Matthew 18:3 “Unless you become like little children, you will not enter the kingdom of heaven.”
A very important, amateur video came out recently that has now gained over 1.6 million views on Twitter. In it, a father with his young daughter tell everyone how important it is to always see people as children see people: for who they are, and not for their skin color. Kory Yeshua, with his daughter, went through the following dialogue together in this video, and it is captivating people around the world.
“Daddy teaches you can be anything in this world that you want to be… right? Don’t daddy teach you that?”
His daughter replied: “And it doesn’t matter if you’re black or white or if you’re any color.” Then Kory says,
“It doesn’t matter if you’re black, white, yellow, black… and how we treat people is based on who they are.” But his little girl adds another requirement: “And if they’re nice or smart.”
Kory has posted many conservative videos critical especially of Critical Race Theory and the BLM organization, which he has said is for “the destruction of America and the destruction of our families.”
In the video, Kory summarizes his little daughter’s views in a way we as adults can understand: “This is how children think. Critical race theory wants to end that. Not with my children. My baby’s gonna know that no matter what she wants to be in life, all she has to do is work hard, and she can become that. We need to stop CRT, period. Point blank. Children do not see skin color, man. They love everybody.”
So, what is “Critical Race Theory (CRT)”? It is an academic framework that says that racism is a social construct that is ingrained in all of white America, in all parts of life, and it must be taught in schools.
As Christopher Rufo, Senior Fellow at the Manhattan Institute, explained in his May 6th article ‘What Critical Race Theory is Really About’, it is overcoming our institutions because most Americans are not taking some time to understand it and its deadly implications: “CRT is fast becoming America’s new institutional orthodoxy. Yet most Americans have never heard of it – and of those who have, many do not understand it. This must change. We need to know what it is so we can know how to fight it.”
Rufo explains CRT simply for us: “Critical race theorists reject equality – the principle proclaimed in the Declaration of Independence, defended in the Civil War and codified into law with the 14th and 15th Amendments, the Civil Rights Act of 1964 and the Voting Rights Act of 1965. To them, equality provides camouflage for white supremacy, patriarchy and oppression.”

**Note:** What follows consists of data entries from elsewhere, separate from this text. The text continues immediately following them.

Computed values

According to PET-OMat-S (machine-learned potential), PtLiAgH2 (space group C2/c, no. 15) has a bulk modulus of 67 GPa. According to PET-OMat-S (machine-learned potential), TaNbAsP (space group Cm) has a bulk modulus of 181 GPa. According to SevenNet-l3i5 (machine-learned potential), HfTiSiGeO8 (space group I-4m2) has a bulk modulus of 220 GPa. At the SevenNet-0 (machine-learned potential) level, RbAlO2 (space group Pna2_1, no. 33) shows a bulk modulus of 58 GPa. At the DFT-PBEsol level, SnSi11 (space group Cm, no. 8) shows a bulk modulus of 87 GPa. According to PET-MAD-S 1.6 (machine-learned potential), zinc-blende CdSe (space group F-43m) has a bulk modulus of 48 GPa. When CdSe (P63mc) is measured, the bulk modulus is 53 GPa. At the MACE-MPA-0 (machine-learned potential) level, ordered Cd0.2Hg0.4Zn0.4Te (space group Imm2, no. 44) shows a bulk modulus of 37 GPa. According to SevenNet-l3i5 (machine-learned potential), Hf2SiGeO8 (space group Immm) has a bulk modulus of 225 GPa. At the DFT-PBEsol level, ordered Cs0.75K0.25Cl0.5I0.5 (space group I4/mmm, no. 139) shows a bulk modulus of 12 GPa. According to DFT-r2SCAN, AlGaAsSb (space group Pm) has a bulk modulus of 62 GPa. According to PET-OMat-S (machine-learned potential), Ca3S2Se (space group P-6m2, no. 187) has a bulk modulus of 53 GPa. At the DFT-PBE level, PdPtCu6 (space group Fm-3m, no. 225) shows a bulk modulus of 159 GPa. According to MACE-MPA-0 (machine-learned potential), BaSrTiSnO6 (space group Pmmm, no. 47) has a bulk modulus of 149 GPa. According to PET-OMat-S (machine-learned potential), OsCoSb4 (space group P2/m, no. 10) has a bulk modulus of 110 GPa. According to SevenNet-0 (machine-learned potential), HfZr2Ti3NiAl2 (space group Amm2, no. 38) has a bulk modulus of 101 GPa. At the DFT (LDA) level, ordered Mg2Si0.5Ge0.5 (space group P4/mmm, no. 123) shows a bulk modulus of 59 GPa. According to SevenNet-l3i5 (machine-learned potential), Sn2Ge2CSi7 (space group Cm, no. 8) has a bulk modulus of 69 GPa. At the PET-OMat-S (machine-learned potential) level, Sc3B5AsP7 (space group Pm) shows a bulk modulus of 57 GPa. According to optB88-vdW, Ag (space group Fm-3m, no. 225) has a bulk modulus of 91 GPa. Experiment gives Ag (Fm-3m) a bulk modulus of 101 GPa. At the DFT-PBEsol level, ordered K0.5Li1.5TlI1.5Br1.5 (space group Cm, no. 8) shows a bulk modulus of 20 GPa. At the rVV10 level, Y2InCu (space group P4/mmm) shows a bulk modulus of 65 GPa. According to SevenNet-0+D3(BJ) (machine-learned potential), Sn3S2Se4 (space group Cm, no. 8) has a bulk modulus of 37 GPa. At the PET-OMAD-S+D3(BJ) (machine-learned potential) level, In6As3Sb2P (space group P31m, no. 157) shows a bulk modulus of 55 GPa. At the DFT-PBE level, ordered In0.5Ga0.25Al0.25As (space group Pmm2, no. 25) shows a bulk modulus of 54 GPa.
crystal  space group  case  theory  max. atomic spin moment ms [Bohr magnetons]  lab value
Na2NiAlF7  Imma, no. 74  [100], [001] shear strain component = +3.6%  LDA  1.679  unstrained Na2NiAlF7 (phase not stated): ordered moment 1.1 μB (for Ni, 4.2 K, neutron diffraction)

* FePd5 [Cmmm], compare: mixture: BEEF-vdW formation energy in BEEF-vdW -0.099 eV per atom, spread of the formation energy over BEEF-vdW's ensemble 0.049 eV per atom, spread of the energy above the mixture of its competing phases 3 meV per atom, share of the ensemble in which it lies below the mixture of its competing phases 95 %
* Sr$_{3}$Hg$_{2}$ [P4/mbm, No. 127], compare: mixture: BEEF-vdW formation energy in BEEF-vdW -0.373 eV per atom, spread of the formation energy over BEEF-vdW's ensemble 0.225 eV per atom, spread of the energy above the mixture of its competing phases 12 meV per atom, share of the ensemble in which it lies below the mixture of its competing phases 75 %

Q: What does HSEsol give for SrPtSiGe2 (Fmm2, #42)?
A: The mean density of states in a window of roughly ±0.4 eV centred on E_F is 0.269 states/eV per atom and the mixing energy relative to SrPtGe3 and SrPtSi3 in the I4mm structure is 9.650 meV per atom.

Q: What does HSE06 give for Pd10ZnHg (C2/m)?
A: The mean density of states in a window of roughly ±0.4 eV centred on E_F is 0.811 states/eV per atom.

Task: estimate the HSE06 result for WNi2Pt2 (C2/m).
Answer: mean density of states in a window of roughly ±0.4 eV centred on E_F 0.493 states/eV per atom, highest phonon frequency at q = 0 for the cell used in the calculation 227.7 1/cm and mixing energy relative to WNi4 and WPt4 in the I4/m structure -54.24 meV per atom

Task: estimate the BLYP result for Y2Ni8SnGe (Immm).
Answer: mean density of states in a window of roughly ±0.4 eV centred on E_F 0.721 states/eV per atom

{"compound": "CdZn2S2Se", "space_group": "Cm", "system": "Ag_Cd center (next to 4 S), on 1 of 6 sublattice sites", "method": "HSE06", "computed largest E_g near the Fermi energy [eV]": 2.219, "computed E_LUMO − E_HOMO [eV]": 0.000}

Rather, CRT promotes “equity”, not equality, which is why it is Marxism dressed up: “An equity-based form of government would mean the end not only of private property but also of individual rights, equality under the law, federalism and freedom of speech. These would be replaced by race-based redistribution of wealth, group-based rights, active discrimination and omnipotent bureaucratic authority.”
This is the exact opposite of the message of Jesus Christ, which is the foundation upon which America was built. In our verse this week, Jesus’s disciples asked Him a question: “Who is greatest in the kingdom of heaven?” (Matthew 18:1). He makes it so simple you cannot miss it: He places a little child in the middle of His disciples and says, “Whoever humbles himself as this little child is the greatest in the kingdom of heaven.” (Matthew 18:3). Kory Yeshua’s little daughter is a perfect illustration of the point Jesus was making in 30AD: love one another, as Kory says she and all children do, regardless of their skin color.
Chris Rufo also gives us some examples of CRT underway throughout our culture, so we can become wiser and more discerning in recognizing and condemning it: “The Department of Homeland Security was telling white employees that they were committing ‘microinequities’ and had been ‘socialized into oppressor roles.’ The Treasury Department held a training session telling staff members that ‘virtually all white people contribute to racism’. The Sandia National Laboratories, which design America’s nuclear arsenal, sent white male executives to a three-day re-education camp where they were told that ‘white male culture’ was analogous to the ‘KKK, white supremacists” and mass killings.’ The executives were then forced to renounce their ‘white male privilege’ and to write letters of apology to fictitious women and people of color.” There is no place in America for CRT. We have learned and repented from the racist sins of our past, and we have put laws in place that are our promise to never do those things again. It is time we take an example from little children – start loving one another like they do, for who they are, not what they look like.